What is our primary use case?
I am using Splunk Observability Cloud as a log-based monitoring tool for my databases. We have ingested our database logs and OS system logs into Splunk Observability Cloud and are creating dashboards and alerting features over those alerts. One of my major use cases is that all kinds of databases I am currently working with have database logs that capture all information, warnings, and error messages. These database logs are moving to Splunk Observability Cloud. The first use case is that I no longer need to maintain a long list of flat files on my server for all those logs. Those can be directly ingested into Splunk Observability Cloud. The benefit I am seeing from here is that I can get pattern-based analysis of what kind of errors I am commonly getting and what the date patterns of those errors are. I can get dashboards over that and I can also create alerts. I can also incorporate those alerts with some back-end Git workflow for automatic remediation. This is one of the solutions.
Another use case for Splunk Observability Cloud that we are seeing is that there are multiple times when there is a requirement to publish some kind of data. So instead of publishing an alert if those data breaches occur or if some kind of dashboard needs to be created, instead of sending data directly to the users, if that data is not PII, we are also ingesting that into Splunk Observability Cloud in a JSON format and then again, dashboards and other alerting can be created. These two are the main major use cases for which I am using Splunk Observability Cloud.
How has it helped my organization?
With the help of the alerting and observability mechanism, resiliency, and automatic automation of issue remediation based on alerts and workflows, it actually reduces the cost and increases the uptime of my system and customer satisfaction. There are multiple indirect benefits I am getting when using Splunk Observability Cloud.
Currently, with the growth of the organization, I am seeing an increasing use of Splunk Observability Cloud in a more dynamic way. We are continuously creating new dashboards, ingesting logs in JSON, and trying to bring the best value out of it. I am seeing a dynamic and drastic increase in the use of Splunk logs and the Splunk data we are ingesting.

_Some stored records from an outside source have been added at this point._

Values estimated by a neural network for known or invented materials

At the ML-HSE level, NpOF3 in P212121 shows a predicted smallest direct band-gap energy Eg,dir of 3.63 eV.
According to ML-HSE, Na4Sn3GeP4 in P3m1 has a predicted smallest direct band-gap energy Eg,dir of 1.43 eV.
At the ML-HSE level, the hafnium zirconium aluminum oxide Hf₂ZrAl₄O₁₂ in C2 shows a predicted smallest direct band-gap energy Eg,dir of 6.23 eV.
According to ML-r²SCAN, the rhodium tungsten oxide Rh₂W₃O₁₂ in Cmm2 has a predicted smallest direct band-gap energy Eg,dir of 0.65 eV.
At the ML-HSEsol level, Nd3InO6 in R-3 (remark: 4f levels left out) shows a predicted smallest direct band-gap energy Eg,dir of 5.12 eV.
According to ML-r²SCAN, the magnesium palladium hydride Mg₂PdH₄ in P3m1 has a predicted smallest direct band-gap energy Eg,dir of 2.12 eV.
According to ML-GW (G₀W₀@r2SCAN), the copper magnesium bismuth sulfide Cu₂MgBiS₄ in I-42m has a predicted smallest direct band-gap energy Eg,dir of 0.77 eV.
According to ML-r2SCAN+U, the gadolinium nickel oxide Gd₂NiO₅ in P-1 has a predicted smallest direct band-gap energy Eg,dir of 0.92 eV.
At the ML-r2SCAN+rVV10 level, LiNH₃Cl in Cmc2₁ shows a predicted smallest direct band-gap energy Eg,dir of 5.71 eV.
According to ML-r²SCAN, the cobalt magnesium silver fluoride CoMg₂AgF₈ in Cmmm has a predicted smallest direct band-gap energy Eg,dir of 0.26 eV.
At the ML-r²SCAN level, Al₆Be₄O₁₂Se in I-43m shows a predicted smallest direct band-gap energy Eg,dir of 5.36 eV.
According to ML-HSE, ZnIn10Se10S6 in R3m has a predicted smallest direct band-gap energy Eg,dir of 0.98 eV.
At the ML-r2SCAN+U level, the magnesium manganese copper oxide MgMn₂Cu₆O₇ in P-1 shows a predicted smallest direct band-gap energy Eg,dir of 0.92 eV.
At the ML-r2SCAN+U level, TiTcO4 in R3m shows a predicted smallest direct band-gap energy Eg,dir of 1.16 eV.
At the ML-r2SCAN+U level, Cr₂P₄O₁₃ in P2₁/c shows a predicted smallest direct band-gap energy Eg,dir of 3.13 eV.
At the ML-HSE level, Be₃As₄Se in P-4m2 shows a predicted smallest direct band-gap energy Eg,dir of 1.33 eV.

There are two aspects to expanding the usage. Organic growth of the environment actually puts new systems into Splunk Observability Cloud, and exploring new opportunities for what all can also be ingested into Splunk Observability Cloud. Previously, I can see that memory dumps are there. We are also looking at whether we can ingest memory dumps so that if the system is about to crash, those memory dumps can be captured into Splunk Observability Cloud so that it can create alerts over that and I can also perform analysis. I can also see if any other system is facing the same kind of memory dump issues. So that maybe it is one alert for one system for me, but for the complete farm, there may be different servers with different teams or business units facing the same issues. When I have Splunk Observability Cloud on all systems, I can actually create a consolidated report and see that this is the pattern which particular farms are having this kind of issues, and maybe something is broken. This is the way the plan is to increase the availability or the usage of Splunk Observability Cloud.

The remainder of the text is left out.